Novel Plasmonic Metamaterials Based on Metal Nano-Hemispheres and Metal-Dielectric Composites

Abstract

We introduce a groundbreaking plasmonic metamaterial, the Nano-Hemisphere on Hyperbolic Metamaterial (NHoHMM), which involves the fabrication of Ag nano-hemispheres on a multilayered Ag/SiO2 structure, achieved solely through sputtering and heat treatment. Finite Difference Time Domain (FDTD) simulations unveil the intriguing slow propagation of the localized electric field, where light travels at only 1/40th of its usual speed within this structure. These simulations reveal distinctive sharp absorption peaks in the visible spectrum, attributed to surface plasmon resonance.
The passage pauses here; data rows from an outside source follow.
r2SCAN gives intermetallic BaIr2Al3 (#63) a resistivity times mean free path along worst axis of 27.2 ×10⁻¹⁶ Ω m².
r2SCAN predicts that the strontium palladium oxide Sr6Pd2O (#14) has a resistivity times mean free path along worst axis of 67.0 ×10⁻¹⁶ Ω m².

Calculated properties

crystal	space group	functional	result
HfIrO6Sr2	Fm-3m	DFT-r2SCAN	density of states at the Fermi level 0.31 per eV per atom
OSr2Te	P4/nmm	r2SCAN+rVV10	electron effective mass 0.37 m0
Sc6PdIn2	P-62m	DFT-r2SCAN	magnetic moment per atom 0.37 Bohr magnetons per atom
AuCu2Ni	I-4m2	DFT-r2SCAN	average Bader volume of Ni 11.3 Å^3; average Bader volume of Cu 11.0 Å^3; average Bader volume of Au 17.6 Å^3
Computed values

When the (100) surface of FeB₂ (Pnma, #62) (film thickness 7.2 Å) is calculated with vdW-DF-cx, the work function Φ is 5.38 eV. When tantalum on the titanium site (site 3 of 3) in ordered Hf₀.₂₅Ti₀.₇₅Si₀.₅Ge₀.₅ (Pm, #6) (dopant: Ta, 16.7%) is calculated with PBE, the a-axis length is 5.168 Å, the unit-cell parameter b is 3.700 Å, the c-axis lattice parameter is 7.270 Å, the average nearest-neighbor distance at the 7-coordinate dopant site is 2.739 Å and the volume change per atom is 0.104 %.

First-principles data

Hf3S5Te [No. 156], I_S defect (site 3 of 5), 1 in 20; HSE06+D3(BJ); N(E) within ~0.4 eV of EF: 0.207 states/eV per atom
Co6Ni7Cu [No. 156]; PBEsol; N(E) within ~0.4 eV of EF: 1.133 states/eV per atom; spin polarization near the Fermi level: -61.98 %; largest local spin magnetic moment μ_spin: 1.712 Bohr magnetons
Hf3PTe3 [No. 11], V_Te^× defect (3-fold site), 28-atom cell; PBEsol; N(E) within ~0.4 eV of EF: 0.432 states/eV per atom
Nb6MoSn [No. 200], Nb_Mo^× defect, 32-atom cell; PBEsol; N(E) within ~0.4 eV of EF: 0.760 states/eV per atom
Pt4Zn3Al [No. 12]; PBEsol (remark: doubtful); N(E) within ~0.4 eV of EF: 0.193 states/eV per atom
MoN [No. 194], Lu_Mo defect (site 1 of 2), 25% Lu; HSE06 (remark: doubtful: the average over energy may be far from the value at the Fermi level itself, and can even change the other way); N(E) within ~0.4 eV of EF: 0.287 states/eV per atom
Hf6CN [No. 163]; HSE06; N(E) within ~0.4 eV of EF: 0.515 states/eV per atom; modulus of rigidity (Hill average): 80.54 GPa; VRH Young's modulus: 206.0 GPa; elastic modulus C11: 255.8 GPa; elastic modulus C12: 113.7 GPa; elastic modulus C13: 89.38 GPa
9R-BaRuO3 [R-3m]; LDA; N(E) within ~0.4 eV of EF: 0.607 states/eV per atom
HfTiAl2 [No. 123], H_i^× defect, 32-atom cell; PBEsol; N(E) within ~0.4 eV of EF: 0.757 states/eV per atom
Pd5AuIn3 [No. 193], Li_Pd defect (14-fold site), 1 in 20; r2SCAN; N(E) within ~0.4 eV of EF: 0.343 states/eV per atom
ScHfPtPd [No. 216]; MVS; N(E) within ~0.4 eV of EF: 0.801 states/eV per atom
Zr4IrPt [No. 124]; HSEsol (remark: doubtful: the average over energy may be far from the value at the Fermi level itself, and can even change the other way); N(E) within ~0.4 eV of EF: 0.883 states/eV per atom
Zr4Nb2C3N3 [No. 12], V_C^× defect (site 2 of 2), 36-atom cell; r2SCAN+rVV10; N(E) within ~0.4 eV of EF: 0.288 states/eV per atom
TaNbWMo3 [No. 11]; r2SCAN+SOC; N(E) within ~0.4 eV of EF: 0.497 states/eV per atom
Y2Sc2BBr5 [C2/m], Se substituting for Br (next to 3 Sc and 1 Y), 1 in 15; r2SCAN+rVV10 (remark: doubtful: the average over energy may be far from the value at the Fermi level itself, and can even change the other way); N(E) within ~0.4 eV of EF: 0.366 states/eV per atom
Hf2V3Rh [R-3m]; MS0; N(E) within ~0.4 eV of EF: 0.835 states/eV per atom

First-principles data

| Formula | Space group | Functional | Density of states within about 0.2 eV of the Fermi level [states/eV per atom] | Mean Fermi velocity [10⁵ m/s] | Spin polarisation near the Fermi level [%] | Largest spin moment on one atom [μB] |
|---|---|---|---|---|---|---|
| Fe2CoNi | P-6m2 | LDA | 1.701 | 2.089 | 25.98 | 1.711 |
Simulation summary

Mo2N (space group R-3m), at 8 GPa by r2SCAN+SOC → average volume per atom 11.7 Å3/atom; vs experiment: Mo2N (I41/amd) at ambient pressure: volume 11.76 Å³/atom (diffraction)
BaF4Hg (space group P4/mmm) by DFT (LDA) → conduction-band effective mass 0.48 m₀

In practical experiments, the NHoHMM structure, characterized by random Ag nano-hemispheres, exhibits broad absorption peaks spanning the visible range, rendering it a versatile broadband optical absorber. For comparison, the optical properties of the Ag nano-hemispheres on a nanocermet (NHoNC) structure were analyzed through simultaneous sputtering of Ag and SiO2 followed by heat treatment. Simulations employing effective medium theory and the transfer matrix method demonstrate variable optical properties dependent on the Ag filling ratio in the nanocermet structure. The results obtained differ from the spectra of the NHoHMM structure; thus, it is concluded that in the NHoHMM structure, the calculated multi-peaks are broadened due to the inhomogeneity of the nano-hemispherical structure’s size, rather than the metal/dielectric multilayer structure being altered by the heat treatment.